The US Navy's fight to buy 52 variants of its littoral combat ship (LCS) from two shipbuilders may have taken a fatal blow this week after the secretary of defense directed the service to cap its buy at 40 ships and pick only one supplier. The directive also orders the Navy to buy only one ship annually over the next four years, down from three per year.
Defense Secretary Ash Carter, in a Dec. 14 memo to Navy Secretary Ray Mabus, told the Navy to "reduce the planned LCS/FF procurement from 52 to 40, creating a 1-1-1-1-2 profile, for eight fewer ships in the FYDP, and then downselect to one variant by FY 2019."
FF is a Navy designation for frigate. Beginning with LCS 33, the Navy is planning to build a more heavily-armed LCS variant with the FF designation — the result of a 2014 directive from then-Defense Secretary Chuck Hagel to produce a more powerful ship.
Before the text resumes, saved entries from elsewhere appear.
Crystal record: BaAg4Sn (F-43m)

BaAg4Sn was modelled from CaAu4Sn (F-43m) by replacing Ca by Sr, then replacing Au by Ag, then replacing Sr by Ba.

Structure relaxed by PBEsol in the program VASP. Relaxed separately: the machine-learned potential PET-OMat-S and r2SCAN (VASP).

Computing times, on virtual CPUs of a shared AMD EPYC server
Method | k-points | One run
PBEsol (VASP) | 9×9×9 | 55 s on 2 CPUs
r2SCAN (VASP) | 9×9×9 | 3.2 min on 2 CPUs
HSE06 (VASP) | 5×5×5 | 16 min on 16 CPUs
PET-OMat-S | n/a | under 1 s on 1 CPU
One run is the wall time to compute the 6-atom cell from scratch, at fixed geometry with those k-points, plus any analysis of its bands, orbitals and charges, which differs between methods.

Cubic, F-43m (No. 216), with a = 8.039 Å
Ba 4a (0, 0, 0)
Sn 4c (1/4, 1/4, 1/4)
Ag 16e (0.124, 0.124, 0.624)

Formation energy (eV/atom): PBEsol gives −0.222, PET-OMat-S gives −0.213, r2SCAN gives −0.203
Volume per atom (Å³): PBEsol gives 21.65, PET-OMat-S gives 23.54, r2SCAN gives 22.65
Bulk modulus (GPa): PET-OMat-S gives 53
Shear modulus (GPa): PET-OMat-S gives 15
Debye temperature from elasticity (K): PET-OMat-S gives 160
Highest TO phonon at Γ (cm⁻¹): PET-OMat-S gives 163

It has no band gap in PBEsol.

At 0 K, PBEsol in the program GPAW finds no imaginary vibration at the zone centre.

Sr2ZrHfS6 (P-3m1)

This crystal was derived from Sr2ZrTiS6 (P-3m1; itself made from BaTiS3 by substitution) by replacing Ti by Hf.

Method
The geometry is from PBE (GPAW, 550 eV cutoff) under symmetry constraints. Values from the machine-learned potential SevenNet-0 follow a separate relaxation.

Computing times, on virtual CPUs of a shared server
Method | k-points | One run
PBE (GPAW) | 6×6×6 | 4 min on 4 CPUs
SevenNet-0 | n/a | under 1 s on 1 CPU
One run is the wall time to compute the 10-atom cell from scratch, at fixed geometry with those k-points, plus any analysis of its bands, orbitals and charges, which differs between methods.

A machine-learned potential finds that this structure, once disturbed, distorts and gains at least 75 meV per atom. The formation energy's elemental references include the S8 molecule.

Structure
The crystal is trigonal, P-3m1 (No. 164), with a = 6.796 Å, c = 6.254 Å. Its sites are S 6i (0.1711, 0.3422, 0.246); Hf 1a (0, 0, 0); Sr 2d (2/3, 1/3, 0.169); Zr 1b (0, 0, 1/2).

Properties
Property | Method and value
Formation energy (eV/atom) | PBE gives −1.680, SevenNet-0 gives −1.660
Volume per atom (Å³) | PBE gives 25.02, SevenNet-0 gives 25.49

It has no band gap in PBE.

Stability
At 0 K, SevenNet-0 finds it unstable against strain.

The "1-1-1-1-2" profile would provide for one ship each year in 2017-2020 and two ships in 2021, the end of the current future years defense plan (FYDP).
Carter, in the Dec. 14 memo, directs the Navy to reallocate savings from the LCS/FF cuts to buy more F/A-18 and F-35 aircraft, more SM-6 surface-to-air missiles, and support Virginia Payload Module (VPM) development for future Virginia-class submarines. The VPM is an extra hull section that would be built into Block V submarines and mount four large vertical payload tubes.
The directive to cut the LCS comes in the face of strenuous Navy objections. The service has argued that building a ship takes much longer than ordering a new aircraft or missile.